The Organon: Aristotle's Logic
The Method of Philosophy
- Texts of the Organon:
Note: 'Organon' is Latin for "instrument"
- Categories - Aristotle on Substance
- On Interpretation - The parts of, and types of, propositions
- Prior Analytics - The general theory of deductive inference
- Posterior Analytics - The nature of demonstrative reasoning and definition
- Topics - The problems inherent in dialectical reasoning
- On Sophistical Refutations - The nature of fallacious reasoning
- The Purpose of the Organon:
- To discover and explicate the forms of reason common to all sciences
- Popular -
- To give instruction in the efficient forms of argument and reason
- The Categories: "What is it that is?"
Note: 'kategoria' means "statement of charge," or "assertion," or "predication"
- The Use of Names -
- Homonyms - same name, different definition
- Synonyms - same name, same definition
- Paronyms - names derived from a predicate
- Three kinds of "things" ('onta') -
- That which is said "of" something - "Socrates is a man."
- That which is said to "be in" something - "Socrates is white."
Note: There is a special category of things which can be both said "of" and "in" a subject - "Socrates is knowledgeable of grammar."
- That which is neither said "of" nor "in" something - "Socrates"
- Two Kinds of Substance -
- Primary Substance - That which is neither said "of" nor "in"
- The cause of all secondary substance (contra Plato)
- All primary substances are equal
- Only primary substance signifies a real thing (a "this")
- Primary substances are neither more nor less
- Primary substances allow contrary properties (because of change)
- Secondary Substance - The species of a primary substance
- On Interpretation: The Square of Opposition
- The Components of language -
- Words - symbols of ideas in the mind (spoken or written)

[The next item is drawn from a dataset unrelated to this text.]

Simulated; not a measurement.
{"formula": "C11H13NO", "space_group": "P2_1", "property": "relaxed structure and formation energy", "method": {"name": "r²SCAN+rVV10", "program": "dft", "known_error": "On molecular and organic crystals with hydrogen in our tests, none with a Hubbard U, it put 14 formation energies 0.1 eV per atom below their measured enthalpies, and made volumes 5% too small, on average. Its competing phases and elements may have used any of our builds. Put on one zero, their energies agreed within 0.13 meV per atom in nine of ten, but about one magnetic run in fifty ended in another state."}, "notes": ["The hull is built from a list of measured and predicted phases of these elements, in the same method. Most of those were relaxed by a learned potential and then loosely by DFT, which in a few left the potential's cell as it was.", "The formation energy leaves out zero-point energy, which matters with so much hydrogen, and in our tests those of compounds rich in N–H bonds lay 0.06 to 0.19 eV per atom below their measured enthalpies.", "The cohesive energy is relative to free atoms, and not to free molecules.", "An organic compound can lie far above the hull and still keep, since its bonds change only over high barriers.", "The groups are judged by their atoms' distances, and leave out bonds to metals.", "A label such as C1 counts that element's sites, in the structure's order.", "The formation energy is relative to graphite, H₂ molecules, O₂ molecules and N₂ molecules.", "Our list of phases has no other structure of this formula, so none was compared.", "In a crystal of molecules, the gap in r²SCAN+rVV10 was typically 35 to 45% narrower than by G₀W₀ in our tests."], "structure": {"cell": {"a": 7.729, "b": 6.035, "c": 9.52, "beta": 93.42}, "sites": [["C", "2a", 0.0679, 0, 0.2102], ["C", "2a", 0.1203, 0.8694, 0.1014], ["C", "2a", 0.1338, 0.9507, 0.3456], ["C", "2a", 0.1856, 0.0144, 0.7266], ["C", "2a", 0.1954, 0.9393, 0.5791], ["C", "2a", 0.2373, 0.6926, 0.1267], ["C", "2a", 0.2471, 0.7697, 0.3741], ["C", "2a", 0.2838, 0.7639, 0.5236], ["C", "2a", 0.301, 0.6391, 0.2623], ["C", "2a", 0.3941, 0.399, 0.0262], ["C", "2a", 0.3985, 0.6022, 0.6021], ["H", "2a", 0.0232, 0.6339, 0.8105], ["H", "2a", 0.0128, 0.1658, 0.4851], ["H", "2a", 0.0512, 0.0399, 0.7529], ["H", "2a", 0.0708, 0.9013, -0.0055], ["H", "2a", 0.2448, 0.893, 0.7991], ["H", "2a", 0.2522, 0.1729, 0.7444], ["H", "2a", 0.3354, 0.2668, 0.0862], ["H", "2a", 0.3692, 0.4321, 0.5685], ["H", "2a", 0.3889, 0.5014, 0.2828], ["H", "2a", 0.3841, 0.6113, 0.7154], ["H", "2a", 0.4174, 0.3403, 0.9209], ["H", "2a", 0.4645, 0.1295, 0.4158], ["H", "2a", 0.5179, 0.4477, 0.0787], ["O", "2a", 0.2809, 0.5833, 0.0079], ["N", "2a", 0.1073, 0.0532, 0.4715]], "relaxed_in": "r²SCAN+rVV10", "before_relaxation": {"source": "a measured one from the Crystallography Open Database", "space_group": "P2_1", "cell": {"a": 7.777, "b": 6.249, "c": 9.626, "beta": 92.75}, "sites": [["C", "2a", 0.0682, 0, 0.2145], ["C", "2a", 0.1196, 0.8748, 0.1066], ["C", "2a", 0.133, 0.9508, 0.3479], ["C", "2a", 0.1912, 0.0122, 0.7249], ["C", "2a", 0.1962, 0.9372, 0.5786], ["C", "2a", 0.233, 0.7034, 0.1299], ["C", "2a", 0.2435, 0.7761, 0.374], ["C", "2a", 0.2812, 0.7685, 0.522], ["C", "2a", 0.2953, 0.6492, 0.262], ["C", "2a", 0.3822, 0.4134, 0.0252], ["C", "2a", 0.3945, 0.6093, 0.5966], ["H", "2a", 0.009, 0.6162, 0.8015], ["H", "2a", 0.028, 0.1602, 0.485], ["H", "2a", 0.0716, 0.0399, 0.7474], ["H", "2a", 0.0774, 0.9053, 0.0145], ["H", "2a", 0.2401, 0.9019, 0.7875], ["H", "2a", 0.2584, 0.1441, 0.7364], ["H", "2a", 0.3252, 0.3052, 0.0806], ["H", "2a", 0.3584, 0.4644, 0.5694], ["H", "2a", 0.3705, 0.5307, 0.2771], ["H", "2a", 0.3855, 0.6267, 0.6971], ["H", "2a", 0.4035, 0.3545, 0.9332], ["H", "2a", 0.486, 0.1321, 0.4277], ["H", "2a", 0.4919, 0.4539, 0.0723], ["O", "2a", 0.2746, 0.5973, 0.0099], ["N", "2a", 0.107, 0.0488, 0.4741]]}}, "values": {"formation_energy_eV_per_atom": -0.134, "energy_above_hull_meV_per_atom": 147, "cohesive_energy_eV_per_atom": 4.86, "band_gap_eV": 3.44, "gap_is_direct": false, "least_direct_gap_eV": 3.56, "density_g_per_cm3": 1.31, "volume_Å3_per_atom": 8.52, "magnetic_order": "none", "covalent_groups_of_non_metals_per_formula_unit": {"C11H13NO": 1}, "dimensions_of_bonding": 0, "is_polar": true, "nearest_neighbours_Å": {"H–N": 1.01, "C–H": 1.08, "C–O": 1.37, "C–C": 1.38, "C–N": 1.38}, "neighbours": {"C1, C2 and C9": "1 H at 1.08 Å and 2 C at 1.38 to 1.41 Å (C–C–C 118 to 121°)", "C3 and C5": "1 N at 1.38 Å and 2 C at 1.38 to 1.48 Å", "C4 and C11": "3 H at 1.09 Å and 1 C at 1.48 to 1.49 Å", "C6": "1 O at 1.37 Å and 2 C at 1.39 and 1.41 Å", "C7 and C8": "3 C at 1.38 to 1.49 Å", "C10": "3 H (2 at 1.09 and 1 at 1.10 Å) and 1 O at 1.42 Å", "H1, H3, H4, H5, H6, H7, H8, H9, H10, H11, H12 and H13": "1 C at 1.08 to 1.10 Å", "H2": "1 N at 1.01 Å, facing 1 N at 2.56 Å (N–H···N 155°)", "O": "2 C at 1.37 and 1.42 Å (117° apart)", "N": "1 H at 1.01 Å and 2 C at 1.38 Å (C–N–C 109°)"}, "lowest_mixture_of_other_formulas": [{"formula": "CH4", "space_group": "I-43m", "share_of_atoms": 0.385, "formation_energy_eV_per_atom": -0.258, "structure_is_from": "the Materials Project"}, {"formula": "C", "share_of_atoms": 0.346}, {"formula": "NH3·H2O", "space_group": "Pbca", "share_of_atoms": 0.269, "formation_energy_eV_per_atom": -0.675}], "energy_above_that_mixture_meV_per_atom": 147}, "measured": ["Measured at 123 K: a = 7.777 Å, b = 6.249 Å, c = 9.626 Å and β = 92.75° (Kennedy et al., Acta Crystallographica E, 2002; COD 2201045). The relaxed volume is 5.1% smaller. In the measured cell, the relaxed fractional coordinates put every atom but H within 0.11 Å of its measured place, and every H within 0.23 Å. A measured place of H is often rough, above all where it was found with X-rays, which hardly see H and put it too near the atom that it is bonded to."], "notes_on_the_results": {"notes": ["DFT reaches this structure both by itself and after a learned potential has taken the relaxation's first steps. No distortion of lower symmetry was looked for, except any that an order of spins or orbitals brings, so the crystal may be unstable against one.", "Its volume ends 5% smaller than in the measured structure from which it began. The calculation leaves out thermal and zero-point expansion.", "The strongest bonds, judged by their lengths, form separate C₁₁H₁₃ON groups, and the shortest contact between those is H–H at 2.14 Å. Between atoms other than H it is C–O at 3.18 Å.", "No moments survive from a start with parallel spins.", "The band gap is indirect, from the zone-boundary point k = (0, 0, 0.5) to a point near k = (0.48, 0.36, −0.52). The least direct gap lies at a point near k = (0.04, 0.23, 0.06). Here k is in the reciprocal axes of the conventional cell."]}, "run_times": {"relaxation_and_ground_state": ["The learned potential PET-MAD, first guess at the structure, which DFT may not use (52 atoms): 32 s on 4 vCPUs (AMD EPYC).", "r²SCAN+rVV10 single point, 2 runs (52 atoms, 24 k-points, spin-polarised): 16 s each on 16 vCPUs (Intel Xeon).", "r²SCAN+rVV10 relaxation, 5 runs (52 atoms): from 14 s (24 k-points, 2 steps) to 2.1 min (24 k-points, 15 steps) on 16 vCPUs (Intel Xeon), summing to 3.5 min.", "r²SCAN+rVV10 single point with band energies, 3 runs (52 atoms, 24 k-points): from 12 s (bands at 15 k-points) to 28 s (bands at 74 k-points) on 16 vCPUs (Intel Xeon), summing to 62 s.", "Together these used 82 vCPU-minutes."]}}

- Nouns ("names") - conventional symbols for things
- Verbs - temporal symbols of predicates (that which is said "of")
- Sentences - a meaningful compound of symbols (some of the symbols [i.
- , nouns] being independently meaningful)
- Proposition - a sentence which has a truth-value
- The Four kinds of Propositions -
- Universal Affirmative (A)
- Universal Negative (E)
- Particular Affirmative (I)
- Particular Negative (O)
- The Logical Relationships between the four propositions -
- Contrary opposites
- Contradictory opposites
Note: The four categorical propositions along with their four relations creates the "Square of Opposition."
- Other Derivative Logical Relations -
- The Law of non-contradiction (18a35)
- The necessity/contingency distinction (19a20ff)
- The Posterior Analytics: Deductive and Inductive Reasoning
- Scientific Knowledge ('episteme') - understanding the necessary cause of an event (a "thing")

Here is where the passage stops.